Passage to read ->
-- Opening Marker --
End-to-end example¶
We'll show the different functionalities of cluster_experiments, which are:
- MDE calculation
- MDE calculation in cluster-randomized experiments
- MDE calculation with simple covariate adjustment
- MDE calculation with cupac (adjustment via ML models)
- Inference for all the cases above
Data generation¶
We create some pre-experimental data that we could use to run power analysis.
We have a dataframe with orders and customers, each customer may have many orders, and the two target metrics are delivery time and order value.
import random
import numpy as np
import pandas as pd
import seaborn as sns
from cluster_experiments import NormalPowerAnalysis
np.random.seed(42)
random.seed(42)
# Constants
N = 10000 # Number of orders
NUM_CUSTOMERS = 1000 # Unique customers
def generate_customers(num_customers):
"""Generate unique customers with a mean order value based on age."""
customer_ids = np.arange(1, num_customers + 1)
customer_ages = np.random.randint(20, 60, size=num_customers)
mean_order_values = 50 + 0.8 * customer_ages + np.random.normal(0, 10, size=num_customers)
return pd.DataFrame({
"customer_id": customer_ids,
"customer_age": customer_ages,
"mean_order_value": mean_order_values
})
def sample_orders(customers, num_orders):
"""Sample customers and generate order-level data."""
sampled_customers = np.random.choice(customers["customer_id"], size=num_orders)
return pd.DataFrame({"customer_id": sampled_customers}).merge(customers, on="customer_id", how="left")
def generate_orders(customers, num_orders):
"""Full order generation pipeline using .assign() for cleaner transformations."""
date_range = pd.date_range(start="2024-01-01", end="2024-03-31")
return (
sample_orders(customers, num_orders)
.assign(
order_value=lambda df: df["mean_order_value"] + np.random.normal(0, 5, size=len(df)),
delivery_time=lambda df: 8 + np.sin(df["customer_id"] / 10) + np.random.normal(0, 0.5, size=len(df)),
city=lambda df: np.random.choice(["NYC", "LA"], size=len(df)),
date=lambda df: np.random.choice(date_range, size=len(df))
)
.drop(columns=["mean_order_value"]) # Remove intermediate column
)
def plot_mdes(mdes, x_lim=40, y_value=3):
sns.lineplot(
data=pd.DataFrame(mdes),
x="experiment_length",
y="mde",
)
sns.lineplot(
x=[0, x_lim],
y=[y_value, y_value],
color="red",
linestyle="--",
)
def get_length(mdes, mde_value):
return min(x["experiment_length"] for x in mdes if x["mde"] < mde_value)
def get_length_print(mdes, mde_value):
length = get_length(mdes, mde_value)
print(f"Minimum experiment length to detect MDE of {mde_value}: {length}")
# Run the pipeline
customers = generate_customers(NUM_CUSTOMERS)
-- Closing Marker --
Goal of the exercise ->
According to the cluster_experiments example, which two target metrics does the dataframe with orders and customers have?

Dataset content ->
-- Opening Marker --
Q: What does DFT (PBEsol) give for SrPt4In (F-43m)?
A: The density of states within about 0.2 eV of the Fermi level is 0.342 states/eV per atom, the shear modulus (Hill average) is 56.29 GPa, the Young's modulus (Hill average) is 150.8 GPa, the elastic constant C11 is 216.0 GPa, the elastic constant C12 is 126.2 GPa and the elastic constant C44 is 65.46 GPa.

Task: estimate the r²SCAN+rVV10 result for CrPdNi$_{4}$ (F$\bar{4}$3m) (on the lattice of WPdNi4).
Answer: density of states within about 0.2 eV of the Fermi level 1.718 states/eV per atom, spin polarisation near the Fermi level 1.21 % and largest spin moment on one atom 3.382 μB

Q: What does MVS give for ScNi$_{5}$ (F$\bar{4}$3m) (+1.6% biaxial strain in the (111) plane, other dimensions held)?
A: The density of states within about 0.2 eV of the Fermi level is 1.411 states/eV per atom.

Task: estimate the r²SCAN+rVV10 result for BaFe$_{2}$PAs (I4mm) (-1.5% uniaxial strain along [100]).
Answer: density of states within about 0.2 eV of the Fermi level 0.559 states/eV per atom, energy relative to the unstrained cell 1.954 meV/atom and uniaxial stress, positive in tension -2.225 GPa

Task: estimate the hybrid DFT (HSE06) result for PtAlF$_{6}$ (C2/m).
Answer: density of states within about 0.2 eV of the Fermi level 0.650 states/eV per atom

Task: estimate the rMS-RPBEl result for NiAgIn$_{4}$ (P4/mmm).
Answer: density of states within about 0.2 eV of the Fermi level 0.363 states/eV per atom

Q: What does DFT (PBEsol) give for HfZrTi$_{2}$As$_{2}$ (I4mm)?
A: The density of states within about 0.2 eV of the Fermi level is 0.502 states/eV per atom, the shear modulus (Hill average) is 78.16 GPa, the Young's modulus (Hill average) is 200.1 GPa, the elastic constant C11 is 220.1 GPa, the elastic constant C12 is 133.5 GPa and the elastic constant C13 is 93.66 GPa.

Q: What does MS0 give for La$_{4}$ZnIn (P4/mmm)?
A: The density of states within about 0.2 eV of the Fermi level is 1.281 states/eV per atom.

Task: estimate the LDA (VWN) result for AgIn (Pmma).
Answer: density of states within about 0.2 eV of the Fermi level 0.284 states/eV per atom and mean Fermi velocity 9.034 10⁵ m/s

Task: estimate the hybrid DFT (HSE06) result for Ga$_{2}$SbS$_{4}$ (I4/m) (+0.8% biaxial strain in the (001) plane) (remark: doubtful: a missing or small moment may come from starting with too little spin, or none).
Answer: density of states within about 0.2 eV of the Fermi level 0.676 states/eV per atom

Q: What does SCAN give for Sc$_{2}$GeS (R$\bar{3}$m)?
A: The density of states within about 0.2 eV of the Fermi level is 0.260 states/eV per atom and the mean Fermi velocity is 4.931 10⁵ m/s.

Task: estimate the OFR2 result for HfIr$_{7}$ (Fm$\bar{3}$m).
Answer: density of states within about 0.2 eV of the Fermi level 0.730 states/eV per atom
-- Closing Marker --
Exercise answer ->
Delivery time and order value.